(STUDY TEXT Opens)

Cyril Guyot <cyril@zoy.org> writes:
> On Sat, Apr 27, 2002 at 02:06:17PM -0500, J?rgen Tischer wrote:
> > I think it's not a bug, it's a too slow algorithm. Have a look of timings on
> > my Dell 8100
>
> I don't think so since on my machine primep(80630964769); returns FALSE
> and primep(80630965313); returns TRUE both in less than a second.
> However they are both prime.
I tried these examples (repeatedly) with the current Maxima
5.9.0pre-cvs under clisp 2.28 and I get TRUE in both cases. So this
could be some implementation specific issue.
But I think Jürgen Tischer is right with respect to your original
example. Here's a short description of the algorithm (gathered from
looking at rat3c.lisp and rat3d.lisp).
Maxima's `primep' begins by doing a pseudo-prime test and if the given
number N passes it (which your number does) `cfactor' is called, which
performs a straightforward trial division: It factors out the highest
powers of 2 and 3 and then of all numbers <= sqrt(N) which are
congruent to 1 or 5 mod 6. The point is that this takes
sqrt(N)/3+O(1) divisions if N is indeed a prime. For your number this
means over 6.0E18 iterations ...
Btw, you can limit the size of the divisors which are tried by setting
`intfaclim' to a reasonable value and by calling `?primep' instead of
`primep' (at the lisp level `$primep' calls `primep' with `$intfaclim'
set to nil). For example, with the default setting for `intfaclim'
this gives
(C1) intfaclim;
(D1) 1000
(C2) ?primep(340282366762482138434845932244680310783);
(D2) TRUE
(C3)
But of course this can hardly be regarded as a reasonable primality
test.
Wolfgang
--
wjenkner@inode.at

(STUDY TEXT Closes)

*YOUR INSTRUCTIONS*. In the message about Maxima's `primep', what value does `intfaclim' have under the default setting?

(THE DATA Opens)

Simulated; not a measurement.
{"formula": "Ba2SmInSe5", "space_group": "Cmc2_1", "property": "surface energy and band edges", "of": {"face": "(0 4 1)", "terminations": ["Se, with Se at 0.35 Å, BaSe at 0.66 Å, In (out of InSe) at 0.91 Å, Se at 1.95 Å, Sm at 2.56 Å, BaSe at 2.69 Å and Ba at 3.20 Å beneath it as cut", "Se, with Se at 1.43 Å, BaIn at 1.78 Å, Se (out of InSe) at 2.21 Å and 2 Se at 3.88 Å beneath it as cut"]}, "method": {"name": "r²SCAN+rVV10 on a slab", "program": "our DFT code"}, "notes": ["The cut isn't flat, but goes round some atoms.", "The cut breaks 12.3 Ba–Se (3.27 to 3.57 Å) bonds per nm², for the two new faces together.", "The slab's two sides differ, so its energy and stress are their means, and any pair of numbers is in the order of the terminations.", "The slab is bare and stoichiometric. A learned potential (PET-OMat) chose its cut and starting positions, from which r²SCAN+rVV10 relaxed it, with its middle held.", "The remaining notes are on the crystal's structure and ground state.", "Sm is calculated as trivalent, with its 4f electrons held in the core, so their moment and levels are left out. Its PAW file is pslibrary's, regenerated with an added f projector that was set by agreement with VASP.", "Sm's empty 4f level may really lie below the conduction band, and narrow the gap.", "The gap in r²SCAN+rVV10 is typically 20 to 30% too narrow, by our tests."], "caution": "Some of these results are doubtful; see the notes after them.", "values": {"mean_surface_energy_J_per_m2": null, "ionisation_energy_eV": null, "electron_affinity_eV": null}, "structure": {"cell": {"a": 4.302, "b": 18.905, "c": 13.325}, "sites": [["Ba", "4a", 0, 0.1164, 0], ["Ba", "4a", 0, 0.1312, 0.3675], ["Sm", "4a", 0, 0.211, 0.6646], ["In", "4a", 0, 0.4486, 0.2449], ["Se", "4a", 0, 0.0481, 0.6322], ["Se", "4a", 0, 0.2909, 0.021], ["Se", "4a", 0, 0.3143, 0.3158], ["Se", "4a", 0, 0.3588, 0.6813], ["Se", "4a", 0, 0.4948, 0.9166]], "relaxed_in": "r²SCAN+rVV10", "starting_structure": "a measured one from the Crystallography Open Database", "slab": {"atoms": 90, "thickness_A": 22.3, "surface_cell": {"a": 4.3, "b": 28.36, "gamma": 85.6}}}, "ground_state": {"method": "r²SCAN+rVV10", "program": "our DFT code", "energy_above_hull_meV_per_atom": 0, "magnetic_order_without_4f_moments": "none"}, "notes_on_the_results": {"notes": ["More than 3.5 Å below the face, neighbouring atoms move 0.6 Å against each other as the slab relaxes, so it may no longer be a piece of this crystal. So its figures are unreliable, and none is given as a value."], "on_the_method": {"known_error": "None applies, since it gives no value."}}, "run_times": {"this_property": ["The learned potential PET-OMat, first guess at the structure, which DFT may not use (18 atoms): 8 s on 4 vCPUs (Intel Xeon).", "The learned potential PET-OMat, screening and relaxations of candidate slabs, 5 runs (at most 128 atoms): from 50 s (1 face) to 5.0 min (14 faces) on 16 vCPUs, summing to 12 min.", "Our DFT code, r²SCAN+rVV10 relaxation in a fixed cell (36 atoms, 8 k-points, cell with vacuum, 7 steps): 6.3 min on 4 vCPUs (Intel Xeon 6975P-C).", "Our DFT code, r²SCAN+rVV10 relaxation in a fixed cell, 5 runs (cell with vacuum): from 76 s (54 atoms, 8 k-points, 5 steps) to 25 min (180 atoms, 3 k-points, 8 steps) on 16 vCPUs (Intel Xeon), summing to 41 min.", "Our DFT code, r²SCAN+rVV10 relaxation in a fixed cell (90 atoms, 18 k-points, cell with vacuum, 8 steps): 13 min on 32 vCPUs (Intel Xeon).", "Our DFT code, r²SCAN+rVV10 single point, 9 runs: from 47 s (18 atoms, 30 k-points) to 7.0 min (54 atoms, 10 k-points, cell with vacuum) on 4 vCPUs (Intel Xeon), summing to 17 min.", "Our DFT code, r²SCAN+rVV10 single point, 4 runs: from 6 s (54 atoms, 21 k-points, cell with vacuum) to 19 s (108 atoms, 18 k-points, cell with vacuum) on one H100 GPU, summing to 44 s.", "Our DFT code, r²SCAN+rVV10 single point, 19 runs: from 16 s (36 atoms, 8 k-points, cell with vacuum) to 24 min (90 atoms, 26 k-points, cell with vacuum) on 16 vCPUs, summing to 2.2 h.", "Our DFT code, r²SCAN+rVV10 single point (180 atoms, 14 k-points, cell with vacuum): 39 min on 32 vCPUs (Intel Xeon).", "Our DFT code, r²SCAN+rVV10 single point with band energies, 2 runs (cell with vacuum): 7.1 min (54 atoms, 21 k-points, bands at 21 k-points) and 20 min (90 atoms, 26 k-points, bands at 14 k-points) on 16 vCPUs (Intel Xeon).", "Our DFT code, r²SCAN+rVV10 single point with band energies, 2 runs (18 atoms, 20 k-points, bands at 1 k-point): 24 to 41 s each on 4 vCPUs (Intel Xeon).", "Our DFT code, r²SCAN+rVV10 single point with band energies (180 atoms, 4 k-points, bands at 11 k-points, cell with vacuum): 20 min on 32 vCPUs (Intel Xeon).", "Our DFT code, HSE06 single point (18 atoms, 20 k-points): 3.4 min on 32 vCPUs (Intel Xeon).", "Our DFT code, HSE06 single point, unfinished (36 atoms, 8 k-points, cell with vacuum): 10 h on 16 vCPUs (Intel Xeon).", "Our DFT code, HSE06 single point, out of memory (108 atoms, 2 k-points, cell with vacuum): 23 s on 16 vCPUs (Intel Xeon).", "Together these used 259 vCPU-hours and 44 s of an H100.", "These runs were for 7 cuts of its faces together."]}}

(THE DATA Closes)

*SOLUTION TO THIS EXERCISE*. 1000